These days, there is a plethora of ways to classify or categorize almost anything, and fantasy fiction is certainly no different.
The Masterclass system lists eighteen different fantasy subgenres, yet almost no fantasy novel I’ve written fits neatly, or even not-neatly, into any one of those classifications, and that’s true of quite a few other writers I know.
“Discovery” lists fifty fantasy sub-genres, and only a handful or so have the same categorization as the Masterclass system, while Wikipedia offers a listing of thirty fantasy subgenres, with a disclaimer that the listing doesn’t encompass everything.

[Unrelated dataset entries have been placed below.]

Co 2.877 11.439 17.345
Si 0.959 28.189 17.326
Co 2.877 29.25 17.27
Si 0.959 10.388 17.418
Si 2.877 20.604 17.637
Si 2.877 2.742 17.793
Er 0.959 31.735 17.87
Co 0.959 24.221 18.088
Co 0.959 6.284 18.23
Si 2.877 23.142 18.201
Co 2.877 33.955 18.211
Si 2.877 5.209 18.263
Ca 0.959 13.249 18.293
Er 2.877 26.146 18.64
Si 0.959 34.758 18.733

A (103) slab (6 Ca, 42 Co, 18 Er and 42 Si atoms), relaxed in r2SCAN with the first 50 atoms held:
108
Lattice="3.8354 0 0 0 38.3206 0 0 0 28.0227" pbc="T T F"
Er 2.877 7.156 11.604
Si 0.959 26.562 11.681
Co 0.959 32.85 11.65
Er 0.959 1.998 11.991
Co 2.877 27.681 12.034
Si 2.877 21.392 12.064
Co 0.959 9.454 12.327
Si 0.959 16.213 12.445
Co 0.959 22.513 12.417
Er 2.877 35.15 12.375
Co 2.877 4.292 12.713
Si 2.877 10.591 12.686
Co 2.877 17.351 12.803
Er 0.959 29.974 12.756
Si 0.959 5.413 13.066
Er 2.877 24.806 13.139
Co 0.959 37.444 13.096
Si 2.877 0.243 13.449
Er 0.959 19.648 13.526
Co 2.877 32.275 13.48
Si 0.959 7.772 13.809
Si 0.959 33.393 13.832
Ca 2.877 14.478 13.909
Co 0.959 27.106 13.863
Si 2.877 2.596 14.19
Co 2.877 8.878 14.157
Co 2.877 21.937 14.246
Si 2.877 28.224 14.215
Co 0.959 3.716 14.542
Co 0.959 16.775 14.632
Si 0.959 23.056 14.599
Si 0.959 35.75 14.574
Ca 0.959 11.174 14.879
Co 2.877 36.868 14.926
Si 2.877 17.88 14.98
Si 2.877 30.58 14.957
Er 2.877 6.004 15.263
Si 0.959 25.41 15.34
Co 0.959 31.699 15.309
Er 0.959 0.847 15.649
Si 2.877 20.24 15.723
Co 2.877 26.53 15.692
Co 0.959 8.302 15.986
Er 2.877 33.999 16.033
Si 0.959 15.061 16.103
Co 0.959 21.361 16.076
Si 2.877 9.44 16.344
Co 2.877 3.14 16.371
Er 0.959 28.823 16.414
Co 2.877 16.199 16.461
Si 2.877 33.276 7.538
Si 0.959 28.079 7.927
Co 0.959 34.014 8.145
Si 2.877 23.035 8.275
Co 2.877 28.821 8.497
Si 0.959 18.136 8.631
Er 2.877 36.157 8.681
Co 0.959 23.703 8.88
Er 0.959 31.155 8.939
Co 2.877 18.719 9.279
Er 2.877 25.995 9.324
Co 0.959 0.256 9.579
Si 2.877 1.369 9.715
Er 0.959 20.937 9.682
Co 2.877 33.437 9.861
Si 0.959 8.909 10.087
Ca 2.877 15.962 10.056
Co 0.959 28.278 10.234
Si 0.959 34.538 10.241
Si 2.877 3.779 10.465
Co 2.877 9.762 10.634
Co 2.877 23.118 10.613
Si 2.877 29.394 10.584
Ca 0.959 11.927 10.665
Si 0.959 36.877 10.929
Co 0.959 4.75 10.99
Co 0.959 18.011 10.982
Si 0.959 24.233 10.975
Si 2.877 31.728 11.291
Co 2.877 37.998 11.275
Si 2.877 19.075 11.397
Si 0.959 4.241 16.725
Co 0.959 36.308 16.744
Er 2.877 23.687 16.968
Co 2.877 31.237 17.031
Si 2.877 37.43 17.083
Si 0.959 6.568 17.398
Er 0.959 18.606 17.36
Co 0.959 26.02 17.421
Si 0.959 32.212 17.558
Si 2.877 1.435 17.78
Co 2.877 7.637 17.8
Co 2.877 20.876 17.807
Si 2.877 26.82 17.956
Ca 2.877 13.735 18.121
Co 0.959 15.909 18.144
Co 0.959 2.531 18.167
Si 0.959 21.696 18.344
Si 0.959 34.622 18.319
Co 2.877 35.733 18.437
Ca 0.959 9.677 18.734
Si 2.877 16.74 18.713
Er 2.877 4.709 19.102
Er 0.959 38.087 19.331
Co 0.959 6.927 19.515
Co 2.877 1.913 19.884
Si 2.877 7.521 20.164
Si 0.959 2.58 20.518

A (102) slab (6 Ca, 42 Co, 18 Er and 42 Si atoms), relaxed in r2SCAN with the first 52 atoms held:
108
Lattice="3.8354 0 0 0 37.3486 0 0 0 29.1028" pbc="T T F"
Co 0.959 7.259 11.837
Si 0.959 35.936 11.977
Er 2.877 27.323 12.129
Er 2.877 9.607 12.33
Si 0.959 18.703 12.279
Si 0.959 1.005 12.484
Co 2.877 19.87 12.524
Co 0.959 29.682 12.624
Co 2.877 2.153 12.725
Co 0.959 11.964 12.825
Si 2.877 30.829 12.865
Er 0.959 22.227 13.019
Si 2.877 13.132 13.07
Er 0.959 4.512 13.22
Si 2.877 33.247 13.372
Co 2.877 24.576 13.512
Co 0.959 34.395 13.613
Co 2.877 6.865 13.714
Si 0.959 25.724 13.753
Ca 2.877 17.12 13.907
Si 0.959 8.015 13.955
Er 2.877 36.755 14.108
Si 0.959 28.139 14.26
Co 0.959 19.476 14.401
Si 0.959 10.436 14.464
Co 2.877 29.288 14.501
Co 0.959 1.759 14.602
Si 2.877 20.61 14.639
Co 2.877 11.571 14.702
Si 2.877 2.907 14.843
Er 0.959 31.641 14.995
Si 2.877 23.032 15.147
Ca 0.959 13.927 15.196
Si 2.877 5.323 15.35
Co 0.959 24.182 15.389
Co 2.877 34.001 15.49
Co 0.959 6.471 15.591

In Rhetorics of Fantasy, the scholar Farah Mendlesohn (a lovely scholarly lady, by the way) takes a different approach, by providing four ways of classifying fantasy: portal/quest fantasy; immersive fantasy; intrusive fantasy; and liminal fantasy, the last of which is fantasy where the reader really isn’t sure whether it’s fantasy or not (if I understood the explanation correctly).
Then there are those who simply break fantasy into two types: high and low.

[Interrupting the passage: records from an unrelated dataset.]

O 8.186 6.267 21.129
Pb 1.547 4.461 21.395

A (11-2) slab (48 O and 32 Pb atoms), relaxed in r2SCAN:
80
Lattice="9.4847 0 0 0.227 10.2526 0 0 0 27.7297" pbc="T T F"
Pb 7.161 6.701 7.271
Pb 1.723 5.39 7.831
O 4.178 5.212 7.888
O 7.139 4.627 8.084
O 2.533 7.539 8.155
O 9.217 6.863 8.309
Pb 5.455 3.675 8.834
Pb 0.808 8.606 8.848
O 1.339 0.325 8.943
O 6 7.696 8.914
O 8.384 9.741 8.94
Pb 8.986 1.391 9.444
O 3.883 2.44 9.358
Pb 4.216 6.702 9.425
O 0.408 3.263 9.59
O 6.999 2.328 9.784
O 2.306 5.519 10.065
Pb 3.632 0.064 10.167
Pb 8.403 4.865 10.346
O 5.35 5.082 10.497
Pb 7.307 8.507 10.729
Pb 2.493 3.332 10.95
O 0.827 8.374 10.992
O 3.756 7.821 11.167
O 5.944 10.192 11.423
O 8.769 0.998 11.555
Pb 6.685 1.734 11.922
Pb 2.037 6.761 11.94
O 2.415 0.685 12.038
O 4.755 2.718 12.339
O 7.439 3.734 12.291
O 0.287 5.716 12.381
Pb 5.528 4.761 12.629
Pb 0.875 9.876 12.625
O 3.394 5.323 12.935
O 6.398 6.648 12.99
O 8.507 8.858 13.309
O 1.998 8.246 13.61
Pb 0.235 3.06 13.657
Pb 5.019 8.28 13.75
Pb 3.77 1.363 13.98
O 6.792 1.397 14.12
Pb 8.555 6.583 14.073
O 0.282 0.785 14.421
O 2.391 2.995 14.74
O 5.395 4.32 14.795
Pb 3.261 4.882 15.101
Pb 8.141 10.02 15.104
O 8.503 3.927 15.349
O 1.351 5.909 15.438
O 4.034 6.925 15.391
O 6.374 8.958 15.692
Pb 6.753 2.882 15.79
Pb 2.104 7.909 15.807
O 9.505 8.645 16.174
O 3.072 9.704 16.306
O 5.034 1.822 16.563
O 7.962 1.269 16.738
Pb 6.296 6.311 16.78
Pb 1.482 1.136 17
O 3.44 4.561 17.233
Pb 0.387 4.778 17.384
Pb 5.157 9.579 17.563
O 6.483 4.124 17.664
O 1.79 7.315 17.946
O 8.381 6.38 18.139
Pb 4.573 2.941 18.304
Pb 9.288 8.252 18.286
O 4.906 7.203 18.372
O 2.789 1.947 18.816
O 7.451 9.318 18.787
O 0.632 10.155 18.79
Pb 7.982 1.037 18.882
Pb 3.334 5.968 18.896
O 9.057 2.78 19.42
O 6.256 2.104 19.575
O 1.65 5.016 19.645
O 4.611 4.431 19.841
Pb 7.066 4.253 19.899
Pb 1.628 2.942 20.458

A (11-3) slab (60 O and 40 Pb atoms), relaxed in r2SCAN:
100
Lattice="9.4847 0 0 -3.1663 13.8454 0 0 0 26.2848" pbc="T T F"
Pb -1.157 11.092 7.204
Pb 0.118 3.905 7.537
O 5.034 4.988 8.18
O 4.104 8.107 8.165
O 6.575 10.156 8.238
O 4.662 13.406 8.226
O 6.759 2.702 8.347
Pb 4.137 2.837 8.356
O 2.251 4.316 8.397
O 1.48 7.281 8.501
O 0.506 10.242 8.466
Pb 2.39 12.938 8.509
Pb 3.312 6.139 8.617
O -1.785 12.723 8.578
Pb 2.41 9.268 8.678
O -0.988 5.271 8.936
O 0.249 2.255 8.994
O 3.565 11.089 8.993
Pb 5.736 11.837 9.221
Pb 6.242 8.159 9.439
Pb 7.945 1.316 9.547
Pb 6.701 4.398 9.642
O 6.125 0.332 10.27
Pb 0.287 6.578 10.423
O 4.74 3.457 10.479
O 2.829 1.373 10.559
O -1.1 8.393 10.574
O 0.59 12.175 10.578
Pb -1.235 13.335 10.607
O 1.902 9.233 10.731
Pb -0.126 10.202 10.693
O 3.386 6.384 10.763
O 5.986 13.685 10.785
Pb 1.427 3.147 10.92
O -2.23 11.226 10.876
O 7.584 2.919 11.056
O 5.046 9.17 11.122
O 6.308 5.82 11.166
Pb 4.97 1.479 11.828
Pb 3.384 8.179 12.03
Pb 4.568 5.012 12.109
Pb 2.959 11.744 12.055
O 0.379 2.109 12.796
O 2.837 4.148 12.847
Pb 6.426 10.258 12.818
O -1.411 13.306 12.811
O 1.515 7.346 12.884
O -0.09 10.281 12.915
Pb 9.136 0.083 13.118
O -0.579 5.098 13.09
Pb 7.988 3.211 13.167
O 5.052 12.041 13.195
O 4.563 6.859 13.369
O 2.958 9.794 13.401
O 1.637 12.992 13.438
O 7.261 1.186 13.488
O 5.885 3.834 13.473
Pb 7.532 6.882 13.467
Pb 1.514 5.395 14.23
Pb -0.095 12.128 14.176
Pb 1.089 8.961 14.254
Pb 2.67 1.815 14.457
O -1.835 11.319 15.119
O 0.056 0.375 15.229
O -0.573 7.97 15.162
Pb 6.213 0.148 15.365
O 6.704 5.914 15.409
O 7.972 3.455 15.5
O 1.087 10.756 15.522
Pb 4.6 6.937 15.592
O 2.571 7.907 15.554
O 4.81 1.921 15.725
Pb 5.708 3.804 15.677
O 3.884 4.965 15.707
O 5.574 8.746 15.711
O -0.267 13.682 15.806
Pb 4.186 10.561 15.862
O 1.515 2.962 16.015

In effect, almost everyone has their own definition/classifying system for fantasy, and I’m no different, although I haven’t seen any other classification like mine (not that someone hasn’t done it besides me, just that I haven’t seen it).

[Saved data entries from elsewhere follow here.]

O 4.414 -12.589 -9.492
O -0.018 -9.835 -9.486
N -2.548 -14.427 -8.979
N 2.463 -14.425 -8.975
N -6.971 -11.665 -8.966
N -1.972 -11.667 -8.967
N 1.911 -11.68 -8.98
N 6.916 -11.68 -8.98
N -2.521 -8.926 -8.976
N 2.489 -8.924 -8.979
Si -1.6 -11.818 -7.306
Si 1.535 -11.834 -7.305
Si -6.042 -9.073 -7.302
Si -2.901 -9.073 -7.304
Si 2.843 -9.095 -7.313
Si 5.981 -9.095 -7.313
Si -1.595 -6.333 -7.306
Si 1.541 -6.317 -7.306
O -4.472 -9.395 -7.059
O -0.036 -12.157 -7.046
O 4.412 -9.412 -7.031
O -0.024 -6.656 -7.045
N -2.527 -13.076 -6.566
N 1.898 -10.319 -6.554
N 6.927 -10.319 -6.553
N 2.468 -7.575 -6.566
N 2.463 -13.069 -6.544
N -6.954 -10.319 -6.538
N -1.988 -10.318 -6.541
N -2.526 -7.567 -6.545
Si -1.632 -10.159 -4.873
Si 1.509 -10.194 -4.885
Si 2.788 -7.483 -4.913
Si 6.049 -7.48 -4.911
Si -6.04 -7.406 -4.874
Si -2.909 -7.409 -4.875
Si -1.57 -4.697 -4.884
Si 1.576 -4.659 -4.871
O -0.059 -9.865 -4.611
O 4.416 -7.179 -4.601
O -4.474 -7.051 -4.636
O 0.001 -4.383 -4.609
N -2.023 -11.686 -4.118
N 1.893 -11.688 -4.117
N 2.433 -8.95 -4.123
N -6.38 -8.927 -4.105
N -2.57 -8.931 -4.108
N 6.398 -8.949 -4.122
N -1.96 -6.189 -4.118
N 1.986 -6.182 -4.112
Al 4.399 -6.032 -2.96
Si 2.829 -9.101 -2.452
Si -2.885 -3.601 -2.452
Si -2.888 -9.008 -2.417
Si -7.377 -6.306 -2.445
Si -1.571 -6.31 -2.447
Si 1.555 -6.307 -2.44
Si 7.269 -6.307 -2.44
Si 2.826 -3.503 -2.415
O -0.062 -12.128 -2.213
O 4.414 -9.405 -2.249
O 0.001 -6.63 -2.227
O -4.473 -9.041 -2.029
N -2.003 -10.302 -1.689
N 1.893 -10.304 -1.687
N 2.496 -7.561 -1.707
N 6.332 -7.565 -1.706
N -6.516 -7.54 -1.659
N -2.428 -7.544 -1.659
N -1.952 -4.807 -1.687
N 1.944 -4.802 -1.689
Si -2.897 -7.402 -0.017
Si 2.84 -7.42 -0.008
Si -7.353 -4.662 -0.01
Si -1.59 -4.664 -0.011
Si 1.553 -4.658 -0.013
Si 7.274 -4.658 -0.014
Si -2.897 -1.92 -0.008
Si 2.838 -1.899 -0.016

A periodic cell (AlN32O16Si32, atomic moments summing to 0.5 μB), relaxed in r2SCAN:
81
Lattice="8.8846 -5.5009 0 -8.8846 -5.5009 0 0 -5.5009 -9.712" pbc="T T T"
Si 2.802 -12.959 -9.704
Si -2.897 -12.81 -9.691
Si -7.426 -10.157 -9.706
Si -1.553 -10.126 -9.702
Si 7.251 -10.139 -9.708
Si -2.908 -7.425 -9.692
Si 4.332 -9.867 -9.613
O -0.104 -15.205 -9.494
O 0.016 -9.73 -9.464
O 4.388 -12.772 -9.414
O -4.383 -12.363 -9.329
N -1.836 -11.662 -8.958
N 1.877 -11.693 -8.969
N -2.638 -14.405 -8.929
N 2.397 -14.438 -8.945
N 6.881 -11.646 -8.946
N 2.638 -9.026 -8.944
N -2.48 -8.91 -8.931
N 1.721 -6.145 -8.941
Si -1.564 -11.775 -7.263
Si 1.556 -11.814 -7.279
Si -6.071 -9.081 -7.287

My “system” breaks fantasy into two types, one type where the characters live fantasy lives in a fantasy world/universe, and another where the characters live “real” lives in a fantasy setting. By “real” I mean that the characters have to have jobs and a way of supporting themselves, and that the economics, politics, society, and magic all work logically and consistently in that fantasy setting.
Of course, in the end, I suspect few readers really care about classifying what they read, or even what “classification” or type of fantasy the novel happens to be, but about how entertaining they find the novel, and possibly about what insights it provides.